The current president, whose grand imperial scheme should be no secret now to anyone who is paying attention, recently spoke at the Reagan library in California—in which he compared himself and his "war on terr'r" to the fall of communism (which, by the way, is making a comeback). But of course "terr'r" is a relative term. Had the president spent his years serving in the military during the Vietnam War era overseas in third-world countries, as I and many others did, he would perhaps know that poor "fer'ners"—innocent men, women and children—experience "terr'r" just as anyone else with a heart and a brain does. And with this broader world view, the president would know that no loss of overseas civilian life—or military life, for that matter—would be worth "stabilizing" the Middle East and eventually opening new markets for American contractors and globalists (i.e., New World Order cons).

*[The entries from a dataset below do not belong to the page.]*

Simulation summary

transition-state theory on r2SCAN+rVV10 predicts that tetrakis(dimethylamido)hafnium adsorbed on a full inhibitor layer of butylphosphonic acid (bound by BuPO3H2 → PC4H10O3* + ½ H2; 5.7 per nm²) on bare Ru(0001) (1.57 nm² cell) (remark: not checked against measurements; the reference layer relaxed to a lower form; with estimated vibrations) has an Arrhenius activation energy E_a,des for desorption of the intact molecule, T = 250 °C of 0.67 eV, a log10 of the pre-exponential for desorption of the adsorbed molecule without reaction, in s⁻¹, at 250 °C of 19.1, a lg(k_des/s⁻¹), molecular desorption, T = 150 °C of 11.1 and a lg(k_des/s⁻¹), molecular desorption, T = 250 °C of 12.7.
transition-state theory on HSE06-D3(BJ)//r2SCAN+rVV10 gives MoCl5 adsorbed on a full inhibitor layer of ethanol (bound by EtOH + OH* → C2H5O* + H2O; 5.4 per nm²), less one molecule per cell, on a-Al2O3 with an OH site density of 7.2 sites/nm² (1.11 nm² cell) (remark: not checked against measurements; one patch of a glass that a learned potential made; the slab has a lower form; with estimated vibrations) an Arrhenius activation energy E_a,des for desorption of the intact molecule, T = 400 °C of 0.87 eV, a lg(k_des/s⁻¹), molecular desorption, T = 250 °C of 11.1 and a lg(k_des/s⁻¹), molecular desorption, T = 400 °C of 12.9.
transition-state theory on optB88-vdW//r2SCAN+rVV10 gives bis(cyclopentadienyl)ruthenium adsorbed on a full inhibitor layer of acetic acid (bound by AcOH + OH* → C2H3O2* + H2O; 3.4 per nm²), less one molecule per cell, on a-SiO2 with an OH site density of 4.1 sites/nm² (1.45 nm² cell) (remark: not checked against measurements; one patch of a glass that a learned potential made; the slab has a lower form; with estimated vibrations) an Arrhenius activation energy E_a,des for desorption of the intact molecule, T = 250 °C of 0.71 eV, a lg(k_des/s⁻¹), molecular desorption, T = 150 °C of 7.8, a lg(k_des/s⁻¹), molecular desorption, T = 250 °C of 9.4 and a lg(k_des/s⁻¹), molecular desorption, T = 350 °C of 10.5.
transition-state theory on r2SCAN+rVV10 predicts that pinacolborane adsorbed on Cu(111) (clean surface) (0.88 nm² cell) has an Arrhenius activation energy E_a,des for desorption of the intact molecule, T = 250 °C of 0.65 eV, a log10 of the pre-exponential for desorption of the adsorbed molecule without reaction, in s⁻¹, at 250 °C of 16.5, a lg(k_des/s⁻¹), molecular desorption, T = 150 °C of 8.8, a lg(k_des/s⁻¹), molecular desorption, T = 250 °C of 10.3, a lg(k_des/s⁻¹), molecular desorption, T = 350 °C of 11.3 and a lg(k_des/s⁻¹), molecular desorption, T = 450 °C of 12.0.
transition-state theory on ωB97M-V//r2SCAN+rVV10 gives bis(dimethylamino)dimethylsilane adsorbed on β-Si3N4(0001) surface with OH and NH densities of 6.0 and 6.0 nm⁻², respectively (1.50 nm² cell) (remark: not checked against measurements; the slab has a lower form) an Arrhenius activation energy E_a,des for desorption of the intact molecule, T = 250 °C of 0.88 eV, a lg(k_des/s⁻¹), molecular desorption, T = 150 °C of 7.7, a lg(k_des/s⁻¹), molecular desorption, T = 250 °C of 9.8, a lg(k_des/s⁻¹), molecular desorption, T = 350 °C of 11.1 and a lg(k_des/s⁻¹), molecular desorption, T = 450 °C of 12.1.
transition-state theory on r2SCAN+rVV10 predicts that (cyclopentadienyl)tris(dimethylamido)hafnium adsorbed on a full inhibitor layer of butylphosphonic acid (bound by BuPO3H2 + OH* → PC4H10O3* + H2O; 3.3 per nm²) on a-HfO2 with an OH site density of 6.7 sites/nm² (1.19 nm² cell) (remark: not checked against measurements; one patch of a glass that a learned potential made; with estimated vibrations) has an Arrhenius activation energy E_a,des for desorption of the intact molecule, T = 250 °C of 0.74 eV, a log10 of the pre-exponential for desorption of the adsorbed molecule without reaction, in s⁻¹, at 250 °C of 19.1, a lg(k_des/s⁻¹), molecular desorption, T = 150 °C of 10.3 and a lg(k_des/s⁻¹), molecular desorption, T = 250 °C of 12.0.
transition-state theory on optB88-vdW//r2SCAN+rVV10 gives trimethylgallium adsorbed on a full inhibitor layer of (dimethylamino)trimethylsilane (bound by SiMe3(NMe2) → SiC5H14N* + ½ H2; 2.0 per nm²) on bare Mo(110) (1.54 nm² cell) (remark: not checked against measurements; it binds more strongly between the inhibitors; rates may be too high at low temperature; with estimated vibrations) an Arrhenius activation energy E_a,des for desorption of the intact molecule, T = 250 °C of 0.40 eV, a lg(k_des/s⁻¹), molecular desorption, T = 150 °C of 11.3, a lg(k_des/s⁻¹), molecular desorption, T = 250 °C of 12.2 and a lg(k_des/s⁻¹), molecular desorption, T = 350 °C of 12.8.
transition-state theory on r2SCAN+rVV10 gives Mo(C6H6)2 adsorbed on a full inhibitor layer of (dimethylamino)trimethylsilane (bound by SiMe3(NMe2) → SiC5H14N* + ½ H2; 2.0 per nm²) on bare W(110) (1.48 nm² cell) (remark: not checked against measurements; a structure isn't fully relaxed; it binds more strongly between the inhibitors; rates may be too high at low temperature; the adsorbed precursor has a lower state, perhaps behind a barrier; with estimated vibrations) an Arrhenius activation energy E_a,des for desorption of the intact molecule, T = 250 °C of 0.42 eV, a log10 of the pre-exponential for desorption of the adsorbed molecule without reaction, in s⁻¹, at 250 °C of 16.4, a lg(k_des/s⁻¹), molecular desorption, T = 150 °C of 11.4, a lg(k_des/s⁻¹), molecular desorption, T = 250 °C of 12.4 and a lg(k_des/s⁻¹), molecular desorption, T = 350 °C of 13.0.
transition-state theory on r2SCAN+rVV10 gives WF6 adsorbed on a full inhibitor layer of bis(dimethylamino)dimethylsilane (bound by SiMe2(NMe2)2 → SiC4H12N* + C2H6N*; 1.1 per nm²) on clean TiN(100) (1.78 nm² cell) (remark: not checked against measurements; with estimated vibrations) an Arrhenius activation energy E_a,des for desorption of the intact molecule, T = 400 °C of 3.40 eV, a log10 of the pre-exponential for desorption of the adsorbed molecule without reaction, in s⁻¹, at 400 °C of 17.9, a lg(k_des/s⁻¹), molecular desorption, T = 250 °C of -14.9, a lg(k_des/s⁻¹), molecular desorption, T = 400 °C of -7.6 and a lg(k_des/s⁻¹), molecular desorption, T = 550 °C of -3.0.
transition-state theory on r2SCAN+rVV10 predicts that tetrakis(dimethylamido)hafnium adsorbed on a full inhibitor layer of trimethoxy(propyl)silane (bound by Si(nPr)(OMe)3 + H* → SiC5H13O2* + CH4O; 2.0 per nm²) on a-TiO2 with an OH site density of 4.1 sites/nm² (1.46 nm² cell) (remark: not checked against measurements; one patch of a glass that a learned potential made; with estimated vibrations) has an Arrhenius activation energy E_a,des for desorption of the intact molecule, T = 250 °C of 0.78 eV, a log10 of the pre-exponential for desorption of the adsorbed molecule without reaction, in s⁻¹, at 250 °C of 19.1, a lg(k_des/s⁻¹), molecular desorption, T = 150 °C of 9.8, a lg(k_des/s⁻¹), molecular desorption, T = 250 °C of 11.6 and a lg(k_des/s⁻¹), molecular desorption, T = 350 °C of 12.8.
transition-state theory on optB88-vdW//r2SCAN+rVV10 predicts that SnCl4 adsorbed on H-capped germanium (100)-(2×1) surface, one H on each atom of the dimers (1.28 nm² cell) (remark: not checked against measurements) has an Arrhenius activation energy E_a,des for desorption of the intact molecule, T = 250 °C of 0.42 eV, a lg(k_des/s⁻¹), molecular desorption, T = 150 °C of 11.0, a lg(k_des/s⁻¹), molecular desorption, T = 250 °C of 11.9, a lg(k_des/s⁻¹), molecular desorption, T = 350 °C of 12.6 and a lg(k_des/s⁻¹), molecular desorption, T = 450 °C of 13.0.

Reagan told his Soviet counterpart to "tear down" the Berlin Wall. And it happened, because that president at least had a moral platform from which to speak. Not one U.S. tank did or could have done what a moral American president can do with words. Statesmanship, integrity, gravitas . . . not bullets and bravado . . . is what we need in a president.

The Ripper in the White House is no Ronald Reagan. And neither was his father, as it turns out, New World Order con that he also is.

It's spooky as hell—and apocalyptic, in my view—that the Ripper thinks he can dress up as the Gipper for Halloween . . . and no one will notice. It's spooky as hell—and also apocalyptic—that so many Americans won't notice a thing.